In her new memoir, Living Like A Runaway, she writes that she found it "strange" her bandmates -- Joan Jett, Jackie Fox, Cherie Currie and Sandy West -- never spoke about boys and were "always giggling about other girls." She noticed Jett and Currie were always together "in a romantic way," and it dawned on her that "they were all into girls. All of them except for Jackie."

"First I found out that Sandy, the one I had bonded with the most, was a lesbian," she writes in her memoir. "Then I found our that Cherie was messing around with Joan. I was so freaked out that I quit the band."

Ford explained to host Alyona Minkovski that she had never been exposed to bisexuality or homosexuality, so she "wasn't sure how to take it."

"I didn't know anything about [homosexuality], and it was still in the closet. Nobody [back then] came out and said, 'I'm gay,'" she told HuffPost Live. "When I found out that the girls were all gay in the band, I wasn't sure how to take it. I didn't know what it was."

When she explained to her parents why she quit the band, she told them it was because of her "too weird" manager, Kim Fowley, whom she couldn't handle, which wasn't true. But she gave it a few weeks and came to her senses.

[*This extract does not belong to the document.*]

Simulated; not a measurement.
{"formula": "Zr2Fe2Ir2GaAl", "space_group": "P-4m2", "property": "Mössbauer parameters", "of": {"nucleus": "193Ir"}, "method": {"name": "r²SCAN", "program": "our DFT code", "known_error": "In our tests its isomer shifts missed 7 measured ones by 0.12 mm/s on average, of a range of 2.5, but none was in an alloy."}, "notes": ["The parameters are for atoms at rest. They are calculated with harder PAW data than usual. Velocities are for the γ ray of 73 keV. The splitting has the sign of eQVzz, for the ground level's tabulated quadrupole moment Q of +751 mb (Stone, IAEA, INDC(NDS)-0833, 2021).", "The hyperfine field rests on the calculated magnetic order, leaves out its orbital and dipolar parts, which can be as large, and isn't given as a value. It has hardly been tested at this nucleus, and may be several times off.", "The isomer shift is against Ir metal, from the density at the nucleus by a straight line that is fitted to the measured shifts of 7 sites. So few sites make the known error itself unsure, and five of them are complex ions, which we calculated in salts of our own choice. We have compared this nucleus's splitting with measurement in only one oxide, where they agreed.", "Spin–orbit coupling is left out, which can move the gradients at and beside Ir. In our tests it moved some heavy elements' by next to nothing, and Bi's in Bi₂Se₃ by over half.", "The gradients are those of the magnetic state, whose order, uneven filling of the orbitals or slight distortion can give a site a gradient or an asymmetry that the structure's symmetry forbids.", "In our repeats, our DFT code's and VASP's largest splittings of this nucleus differed by over a quarter in 8 of 34 crystals.", "The remaining notes are on the crystal's structure and ground state.", "r²SCAN puts the magnetic metals Cr, Fe and Co too low in energy beside many of their compounds, so one that has been made can seem unstable, most of all where that element is among its competing phases.", "r²SCAN can give a metal moments that are too large, or that the real one lacks, and can choose the wrong order."], "structure": {"cell": {"a": 4.458, "c": 6.21}, "sites": [["Zr", "1a", 0, 0, 0], ["Zr", "1c", 0.5, 0.5, 0.5], ["Fe", "2g", 0, 0.5, 0.2518], ["Ir", "2g", 0, 0.5, 0.7421], ["Ga", "1b", 0.5, 0.5, 0], ["Al", "1d", 0, 0, 0.5]], "relaxed_in": "r²SCAN", "starting_structure": "a calculated one from the Open Quantum Materials Database"}, "values": {"sites": {"Ir": {"isomer_shift_mm_per_s": 0.84, "contact_hyperfine_field_T": null}}}, "ground_state": {"method": "r²SCAN", "program": "our DFT code", "energy_above_hull_meV_per_atom": 146, "magnetic_order": "antiferromagnetic"}, "notes_on_the_results": {"notes": ["At Ir the calculation gives a contact hyperfine field of size 21.3 T.", "By Löwdin's projections, Ir's d orbitals hold 8.04 electrons, and dxy + dx²−y² − (dxz + dyz)/2 − dz² is −0.02, with z along the axis of Vzz. These counts move charge from anions to cations, so they compare only between sites with like neighbours, and to about 0.03 electron. A positive imbalance makes Vzz more positive, but uneven p orbitals, which aren't counted, often outweigh it."]}, "run_times": {"this_property": ["Our DFT code, r²SCAN single point with electric field gradients, 2 runs (8 atoms, spin-polarised, 800 eV cutoff): 4.9 min (3,042 k-points) and 6.1 min (1,400 k-points) on 16 vCPUs.", "Our DFT code, r²SCAN single point (8 atoms, 720 k-points, spin-polarised): 1.9 min on 16 vCPUs (Intel Xeon).", "Together these used 3.4 vCPU-hours."]}}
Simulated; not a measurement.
{"formula": "Y2Nb4Al3N3", "space_group": "C2/c", "property": "electric field gradients and quadrupole couplings", "method": {"name": "r²SCAN", "program": "dft", "known_error": "In our tests on 74 crystals, 83 quadrupole couplings of various elements lay typically 10% from the measured ones, and within 25% four times in five, though small ones can be far off."}, "notes": ["The gradients are for atoms at rest. Vzz is the tensor's principal value of largest size. A coupling is the size of eQVzz/h, for the isotope's tabulated quadrupole moment Q (Stone, IAEA, INDC(NDS)-0833, 2021). A site's number counts its element's sites in the structure's order."], "caution": "Some of these results are doubtful; see the notes after them.", "values": {"sites": {"Y": {"Vzz_1e21_V_per_m2": 2.98, "asymmetry": 0.12}, "Nb1": {"Vzz_1e21_V_per_m2": -2.25, "asymmetry": 0.2, "isotope": "93Nb", "quadrupole_coupling_size_MHz": 17.4, "highest_NQR_line_MHz": 2.89}, "Nb2": {"Vzz_1e21_V_per_m2": -2.01, "asymmetry": 0.04, "isotope": "93Nb", "quadrupole_coupling_size_MHz": 15.5, "highest_NQR_line_MHz": 2.59}, "Al1": {"Vzz_1e21_V_per_m2": -3.36, "asymmetry": 0.33, "Vzz_axis": "at 89° to its shortest bond (to Al)", "isotope": "27Al", "quadrupole_coupling_size_MHz": 11.9, "highest_NQR_line_MHz": 3.5}, "Al2": {"Vzz_1e21_V_per_m2": -3.37, "asymmetry": 0.3, "Vzz_axis": "at 89° to its shortest bond (to Al)", "isotope": "27Al", "quadrupole_coupling_size_MHz": 11.9, "highest_NQR_line_MHz": 3.52}, "N1": {"Vzz_1e21_V_per_m2": 0.65, "asymmetry": 0.71, "isotope": "14N", "quadrupole_coupling_size_MHz": 0.324, "highest_NQR_line_MHz": 0.3}, "N2": {"Vzz_1e21_V_per_m2": -0.43, "asymmetry": 0.92, "isotope": "14N", "quadrupole_coupling_size_MHz": 0.212, "highest_NQR_line_MHz": 0.208}}}, "structure": {"cell": {"a": 9.65, "b": 5.598, "c": 14.246, "beta": 103.21}, "sites": [["Y", "8f", 0.0414, 0.0795, 0.8859], ["Nb", "8f", 0.1096, 0.4137, 0.0773], ["Nb", "8f", 0.2257, 0.4204, 0.4224], ["Al", "4e", 0, 0.4299, 0.25], ["Al", "8f", 0.2445, 0.1614, 0.2507], ["N", "4c", 0.25, 0.25, 0], ["N", "8f", 0.0821, 0.2441, 0.5]], "relaxed_in": "r²SCAN", "starting_structure": "a calculated one from the Open Quantum Materials Database"}, "ground_state": {"method": "r²SCAN", "program": "dft", "energy_above_hull_meV_per_atom": 125, "magnetic_order": "none"}, "notes_on_the_results": {"notes": ["By Löwdin's projections, Al1's p orbital along the axis of Vzz holds 1.00 electrons, and the two across it 0.73 each on average; Al2's p orbital along the axis of Vzz holds 0.99 electrons, and the two across it 0.73 each on average. These counts move charge from anions to cations, so they compare only between sites with like neighbours, and to about 0.03 electron. In our tests such counts followed large changes of a gradient, but not always those of about 10%.", "At Y, Nb1, Nb2, N1 and N2, a coarser mesh of k-points may change the gradient by up to a quarter, or by 0.04 × 10²¹ V/m² where it is small.", "Where the asymmetry is near 1, Vzz's sign and axis say little."]}, "run_times": {"this_property": ["r²SCAN single point with electric field gradients, 2 runs (24 atoms): 29 s (243 k-points) and 69 s (576 k-points) on 16 vCPUs (Intel Xeon).", "r²SCAN single point (24 atoms, 243 k-points): 48 s on 16 vCPUs (Intel Xeon).", "Together these used 39 vCPU-minutes."]}}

"I thought, 'You know, it's really no big deal, that I shouldn't worry about that,' and I hoped to God that they call me back and get me back in the band, because I was thinking that they would go on to achieve superstar status and that I would just be sitting at home and doing nothing," Ford said. "Thank God they called me back and they said, 'Lita, we can't find anybody that could play guitar like you. Please come back.'"

While she doesn't think her bandmates knew the real reason she quit, she said sexuality was never something they bothered each other about.

"We just carried on, you know, because it was no big deal," Ford said. "But to me it was, back then, and it just really threw me for a loop. I didn't know that people do that."